### Provided passage

However, rather than looking at each new change
individually, there are times when changes in two different areas of charity
operations should be looked at together.
Review your bylaws
now - don't wait for new acts
The relatively expansive changes to the new federal (and
Ontario) corporate law should promote some intensive soul-searching on the part
of charities reviewing their bylaws. Part of this review should look at how the
organization's bylaws can be reconstructed to facilitate compliance with new
regulations in other areas. This is particularly true as the new federal
corporate law makes it arguably more difficult to amend bylaws where the
organization has multiple membership classes. It may very well be easier to
amend the bylaws before the organization continues under the new act rather
than afterwards.
When reviewing their bylaws, charities may want to take
another look at the so-called "good governance" provisions proposed in the 2011
budget. As we have written before (see
here for our
budget summary article) these provisions allow the
Canada Revenue Agency to revoke a charity's status if one of the
directors of the charity is ineligible to serve. The criteria for ineligibility
are effectively the following:
a)
Conviction of a financial offence;
b)
Conviction of an offence related to the charity's
operation;
c)
Previous involvement in a tax shelter operation;
or
d)
Previously serving as a director of a charity
when it is revoked for "serious non-compliance."
Operating within
eligibility requirements
While the
Charities
Directorate has publicly stated their position to use these rules in a
relatively gentle manner, the fact remains that the sheer existence of these
rules gives the CRA great power. Unfortunately, the Directorate's resources in
discovering the past history of directors are far greater than that of the
charity, and it very well may be that it is the Directorate that alerts the
charity that an ineligible individual is serving as a director.
However, the term "ineligible" individual is a term of art
and should not lead the charity to believe that the individual is automatically
disqualified from serving as a director. In fact, the charity may be forced to
take steps to remove that person as a director.
Provisions for such removal are included in the new federal
corporate law. For example, the new
Canada
Not for Profit Corporations Act (the "Act") allows for the removal of a
director upon simple majority vote by the members, except where a director is
elected by a particular class of members, when only that class of members may
vote to remove the director.
This may sound simple in practice, but removing a director
can be extremely divisive and practically impossible if the membership is
limited and the director in question forms a significant voting bloc.
Fortunately, the solution is rather simple. While the Act
dictates certain requirements for directors, the list is not exhaustive. Corporate
bylaws could include additional criteria to serve in the position. So in this
circumstance, one would imagine that the bylaws might be amended to include
mention of a lack of past convictions, for example, in the criteria for serving
as a director.

### Exercise goal
Use the passage on charity bylaws to answer these short questions.
1. In which year's budget were the so-called "good governance" provisions proposed?
2. Whose resources for discovering the past history of directors are described as far greater than the charity's?
3. Under the Canada Not for Profit Corporations Act, who may vote to remove a director elected by a particular class of members?

### Records
{"compound": "KPbRhCl6 (potassium lead rhodium chloride)", "space_group": "P-31c, #163", "method": "r2SCAN+rVV10", "mean Bader charge (K) [e]": 0.87, "mean Bader charge (Pb) [e]": 1.34, "mean Bader charge (Rh) [e]": 1.05, "mean Bader charge (Cl) [e]": -0.54}
{"compound": "Zr2AuP (zirconium gold phosphide)", "space_group": "R-3m, #166", "method": "DFT (r2SCAN)", "mean Bader charge (Zr) [e]": 1.69, "mean Bader charge (Au) [e]": -1.52, "mean Bader charge (P) [e]": -1.87}
{"compound": "Cs3AsO3", "space_group": "P2_13, #198", "method": "r2SCAN+rVV10", "electrons per atom (filled shells, Cs 5p)": 5.9, "band centre from the valence band top (filled shells, Cs 5p) [eV]": -8.15, "electrons per atom (filled shells, As 4s)": 1.1, "band centre from the valence band top (filled shells, As 4s) [eV]": -7.08, "electrons per atom (filled shells, As 4p)": 1.9, "band centre from the valence band top (filled shells, As 4p) [eV]": -3.32}
{"compound": "C11H9Cl2N3O5", "space_group": "P-1, #2", "method": "r2SCAN+rVV10", "hole mass (at 15° from [101]) [m_e]": 32}
{"compound": "Sr-Cu-Ga compound SrCu9Ga4", "space_group": "I4/mcm, #140", "method": "DFT (r2SCAN)", "reflectance (450 nm) [%]": 61, "reflectance (550 nm) [%]": 60, "reflectance (633 nm) [%]": 57, "reflectance (650 nm) [%]": 59}
{"compound": "NiSb2F8", "space_group": "C2/c, #15", "method": "r2SCAN+U", "shear modulus [GPa]": 8.7, "Young's modulus [GPa]": 22.0, "Poisson ratio": 0.27, "density [g/cm³]": 3.98, "hydrostatic bulk modulus [GPa]": 14.3, "universal anisotropy index": 4.2}
{"compound": "BaCu3Te3 (barium copper telluride)", "space_group": "P6_3/m, #176", "method": "r2SCAN+rVV10", "reflectance (450 nm) [%]": 31, "reflectance (550 nm) [%]": 24, "reflectance (633 nm) [%]": 19, "reflectance (650 nm) [%]": 17}
{"compound": "Fr3MoS4 (francium molybdenum sulfide)", "space_group": "Pmmn, #59", "method": "r2SCAN+rVV10", "resistivity times mean free path along worst axis [×10⁻¹⁶ Ω m²]": 438, "spin polarisation of current [%]": 100}
{"compound": "Na3NpZr2N6 (sodium neptunium zirconium nitride)", "space_group": "C2/m, #12", "method": "DFT (r2SCAN)", "distance to the next valence band [eV]": 0.43}
{"compound": "K4Pa3NbO12 (potassium protactinium niobium oxide)", "space_group": "Im-3m, #229", "method": "DFT (r2SCAN)", "volume [Å³ per atom]": 15.6}
{"compound": "Sr3ScAs3 (strontium scandium arsenide)", "space_group": "Cmce, #64", "method": "r2SCAN+rVV10", "mean Bader charge (Sr) [e]": 1.43, "mean Bader charge (Sc) [e]": 1.54, "mean Bader charge (As) [e]": -1.94}
{"compound": "AuGeP2", "space_group": "I-42d, #122", "method": "DFT (r2SCAN)", "mean Bader charge (Au) [e]": -0.16, "mean Bader charge (Ge) [e]": 0.70, "mean Bader charge (P) [e]": -0.27}
{"compound": "Ag2MgF4 (silver magnesium fluoride)", "space_group": "I4/mmm, #139", "method": "DFT (r2SCAN)", "shear modulus [GPa]": 13.0, "Young's modulus [GPa]": 37.1, "Poisson ratio": 0.42, "density [g/cm³]": 5.70, "hydrostatic bulk modulus [GPa]": 80.2, "universal anisotropy index": 19}
{"compound": "Sc(TeO3)F", "space_group": "Pnna, #52", "method": "r2SCAN + spin-orbit coupling", "r2SCAN gap with the coupling [eV]": 3.72}
{"compound": "KAmHP3O10", "space_group": "P-1, #2", "method": "DFT (r2SCAN)", "electrons per atom (filled shells, K 3p)": 6.0, "band centre from the valence band top (filled shells, K 3p) [eV]": -12.87, "electrons per atom (filled shells, Am 6d)": 1.1, "band centre from the valence band top (filled shells, Am 6d) [eV]": -5.36, "electrons per atom (filled shells, Am 5f)": 6.2, "band centre from the valence band top (filled shells, Am 5f) [eV]": -0.44}
{"compound": "K2MnVBr6 (potassium manganese vanadium bromide)", "space_group": "P2_1/c, #14", "method": "r2SCAN+U+rVV10", "mean electron mass [electron masses]": 1.10}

Calculated properties

Task: estimate the r²SCAN result for CuAg$_8$ (No. 162).
Answer: a-axis lattice constant 4.967 Å, lattice parameter c 7.031 Å, density ρ 10.24 g/cm³, average nearest-neighbour interatomic distance 2.836 Å and smallest interatomic separation 2.832 Å

Task: estimate the PBEsol result for Al$_4$FeMn$_3$ (No. 123).
Answer: a-axis lattice constant 2.825 Å and lattice parameter c 12.24 Å

Q: What does r²SCAN give for Zn$_3$Hg$_3$S$_2$Se$_4$ (No. 156)?
A: The a-axis lattice constant is 4.108 Å and the lattice parameter c is 20.44 Å.

Q: What does r²SCAN give for Hg2Zn2Se3Te (P-4m2)?
A: The a-axis lattice constant is 4.239 Å and the lattice parameter c is 12.14 Å.

Q: What does r²SCAN give for a Ti dopant on a Nb site ($\mathrm{Ti_{Nb}}$) in Pd$_9$VNb$_2$ (No. 123) (1 in every 4 substituted)?
A: The a-axis lattice constant is 3.921 Å, the lattice parameter c is 11.79 Å, the mean distance between the dopant and its 12 nearest neighbours is 2.763 Å and the per-atom volume change ΔV/V$_0$ is -0.619 %.

Task: estimate the r²SCAN result for Mn$_2$CuSe$_4$ (No. 227).
Answer: a-axis lattice constant 10.46 Å

Task: estimate the r²SCAN result for ZnAuFe (No. 129).
Answer: a-axis lattice constant 3.060 Å and lattice parameter c 9.237 Å

Q: What does r²SCAN give for a Ta dopant on an Y site ($\mathrm{Ta_{Y}}$) in A-type Y$_2$O$_3$ (No. 164) (1 in every 18 substituted)?
A: The a-axis lattice constant is 3.643 Å, the lattice parameter c is 5.859 Å, the mean distance between the dopant and its 7 nearest neighbours is 2.401 Å and the per-atom volume change ΔV/V$_0$ is -0.479 %.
DFT results

crystal; symmetry; case; theory; remark; γ_surf [J m⁻²]
Rb2SbBr5; #107; (213) surface; r2SCAN+rVV10; -; 0.16
Ca2YBiO6; #146; (01-12) surface; DFT (r2SCAN); may be polar; 1.25
CaAl2Ge2; #164; (20-21) surface; DFT (r2SCAN); -; 0.84
CaLaAl3O7; #4; (100) surface; DFT (r2SCAN); -; 1.36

DFT results

MoSeTe in No. 187, ε$_{biax}$ = +2% in the (0001) plane; DFT (LDA); total energy per atom referenced to zero strain: 10.52 meV/atom; average in-plane stress (tensile positive): 3.683 GPa
PtNiGa2 in P4/mmm; DFT-PBEsol; elastic tensor component C$_{44}$: 54.51 GPa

DFT results

monoclinic C4H6N6S3 in #15 by rVV10 → reciprocal of the direction-averaged inverse hole effective mass 1.935 mₑ, isotropic shear modulus μ (Hill approximation) 7.95 GPa, modulus of elasticity (Hill average) 20.62 GPa, VRH Poisson's ratio 0.297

First-principles data

Experimentally, Mg2Pb (Fm-3m) has a = 6.85 Å (antifluorite) and a density of 5.1 g/cm³ (antifluorite). At the GGA-PBEsol level, Mg2Pb (Fm-3m) shows a unit-cell edge length a of 6.827 Å, a theoretical density of 5.339 g/cm³ and an avg. NN distance r_NN of 2.956 Å.
According to GGA-PBE, NdTiO2S (P4/mmm) has a theoretical density of 5.603 g/cm³, an avg. NN distance r_NN of 2.235 Å, a unit-cell edge length a of 3.972 Å, a lattice constant c of 4.812 Å and a Nd-site bond length averaged over the 12 nearest neighbours of 3.016 Å.
At the GGA-PBEsol level, ordered Ge0.5Si0.5C (P3m1) (remark: without LO-TO splitting) shows a top zone-centre optical mode of 853 cm⁻¹.
At the LDA level, GeSi2 (C2/m) shows a computed bandgap of 0.49 eV.
Experimentally, GaN (F-43m) has a highest zone-centre phonon of 552 cm⁻¹. According to GGA-PBEsol, zinc-blende gallium nitride (F-43m) (remark: without LO-TO splitting) has a top zone-centre optical mode of 537 cm⁻¹.
At the PET-OMat-S (machine-learned potential) level, InNi2Sn (Fm-3m) (+1% (001) biaxial strain) shows a V/N of 15.9 Å3/atom.
At the GGA-PBE level, RhAuPb4 (I422) (+0.8% uniaxial strain along [110]) shows a mean density of states in a window of roughly ±0.2 eV centred on E_F of 0.515 states/eV per atom, a strain energy of 0.298 meV/atom and an applied uniaxial stress (σ > 0 for tension) of 0.404 GPa.
At the GGA-PBEsol level, CoCuNi6 (P4/mmm) (under uniaxial strain of -0.8% in the [001] direction) (remark: doubtful) shows an applied uniaxial stress (σ > 0 for tension) of -1.453 GPa.
At the GGA-PBEsol level, ordered In0.5Al0.5Sb (I-42d) (+1% (001) biaxial strain) shows a lowest zone-center optical phonon frequency (negative if imaginary) of 45.78 cm⁻¹.
At the GGA-PBEsol level, MnP-type platinum monogermanide (Pnma) shows a mean density of states in a window of roughly ±0.2 eV centred on E_F of 0.266 states/eV per atom.
At the GGA-PBE level, CrNbS4 (P-6m2) (-0.5% (0001) biaxial strain) (remark: doubtful) shows a mean density of states in a window of roughly ±0.2 eV centred on E_F of 0.459 states/eV per atom.
According to GGA-PBE, ordered Hf0.25Zr0.25Ti0.5W2 (P3m1) (-2.4% (0001) biaxial strain) has a unit-cell edge length a of 5.253 Å, a lattice constant c of 8.809 Å, a theoretical density of 14.48 g/cm³, an avg. NN distance r_NN of 2.762 Å, a min. Hf–1NN distance of 3.083 Å and a largest Hf–ligand distance in the first coordination shell of 3.344 Å.
At the GGA-PBE level, orthorhombic tungsten phosphide (+1.5% (001) biaxial strain) shows a largest P–ligand distance in the first coordination shell of 2.876 Å and an ε_⊥ (normal to the (001) plane) of -1.165 %.
At the GGA-PBE level, V3InN4 (Pm-3m) (remark: not the ground state) shows a magnetic moment per atom of 0.50 μB/atom.
According to GGA-PBEsol, C5Ge2Pb3Si4 (Cm) has a V/N of 16.7 Å3/atom.
At the PW91 level, Hf2N5Ta3 (R-3m) (remark: doubtful: it includes the strain energy of another functional's geometry) shows an enthalpy of formation of -1.43 eV/atom.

Simulation summary

We ran PET-MAD-S 1.6 (machine-learned potential) on Si3Ge5 in Pm (-1% biaxial strain in the (010) plane) and found that its volume is 21.5 Å³ per atom. We ran GGA-PBE on a two-dimensional crystal of Nb₂Se₂STe (in-plane uniaxial ε = +2%, ⊥ shortest lattice translation) (remark: doubtful) and found that its work function is 5.21 eV. When LaPd₅ in No. 191 (under biaxial strain of -1.5% in the (0001) plane) is calculated with GGA-PBE, the density of states within about 0.2 eV of the Fermi level is 0.793 states/eV per atom, the energy relative to the unstrained cell is 5.946 meV/atom and the mean in-plane stress, positive in tension is -3.641 GPa. Experimentally, unstrained KZnF3 (Pm-3m) has an electronic permittivity of 2.17 (single crystal, infrared reflectivity at room temperature) and a refractive index of 1.53 (at 589 nm). We ran GGA-PBEsol on perovskite potassium zinc fluoride in No. 221 (-1% uniaxial strain parallel to [001]) and found that its lowest optical phonon at the zone centre (negative if imaginary) is 121.2 cm⁻¹, its mean electronic relative permittivity is 2.405, its long-wavelength refractive index (mean over directions) is 1.551 and its birefringence (extraordinary less ordinary index) is -0.001. Experimentally, Ni4B3 (C2/c) has a volume of 8.52 Å³/atom (diffraction). When Ni4B3 in C2/c is calculated with GGA-PBEsol, the volume is 8.3 Å³ per atom. Measurements on LaTiO3 (Pm-3m) find a volume of 12.05 Å³/atom (diffraction). When lanthanum titanium trioxide in No. 156 is calculated with GGA-PBEsol, the volume is 12.8 Å³ per atom. We ran GGA-PBEsol on Ti3AlN in Pm-3m (+1.5% biaxial strain in the (001) plane, other dimensions held) and found that its energy relative to the unstrained cell is 5.974 meV/atom and its mean in-plane stress, positive in tension is 5.145 GPa. We ran r²SCAN on manganite (HMnO₂) ([100], [010] shear strain component = +0.75%) and found that its net moment is 0.00 μB per atom. Experimentally, SiO2 (quartz, P3121) has a formation enthalpy of -914.4 kJ/mol (298 K). When silica in No. 181 is calculated with r²SCAN, the energy of formation is -3.01 eV per atom. When InGa5P6 in Cm is calculated with GGA-PBE, the mean electron mass is 0.09 electron masses. When LAO in No. 74 is calculated with GGA-PBEsol, the energy relative to the Pm-3m structure is -5.38 meV/atom. When Pt₄Ni₄GeSi₇ in No. 6 (under biaxial strain of -2.4% in the (001) plane) is calculated with GGA-PBE, the density of states within about 0.4 eV of the Fermi level is 0.315 states/eV per atom, the energy relative to the unstrained cell is 16.24 meV/atom and the mean in-plane stress, positive in tension is -7.849 GPa.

Simulation summary

At the r2SCAN+U level, Mn5(SO3)2(SO4)(OH)4·2H2O (space group P21/m) shows a m*_DOS (electrons) of 0.53 mₑ, an effective density of states in the conduction band at 300 K of 9.6e+18 cm^-3, a spacing of the two lowest conduction bands in the spin channel of the CBM of 0.56 eV, an exchange splitting between the conduction band minima of the two spin channels of 0.12 eV, a hole effective mass mh* of 25 mₑ and an effective hole mass for density of states calculations of 10 mₑ.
Computed values

SnGa10Ag2 (No. 69) by DFT-r2SCAN → real part ε_1 of the complex permittivity for 633 nm light -42, dielectric loss factor ε″ at 633 nm wavelength 25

Calculated properties

Formula; Space group; Theory; Remark; Result; experiment
ZnAt₂; I-42d; PET-MAD-S 1.6 (machine-learned potential); doubtful: it relaxed to a cell whose proportions differ from the given one's by over 8%; V/N 40 Å^3/atom; -
Zr₆GeSi; P-6m2; optB88-vdW; -; electronic density of states near the Fermi level (within about 0.2 eV) 0.725 states/eV per atom; -
cadmium rhodium telluride (CdRhTe); F-43m; DFT (PBEsol); -; formation energy per atom -0.2 eV/atom; -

### Task answer
1. 2011.
2. The Charities Directorate's.
3. Only that class of members.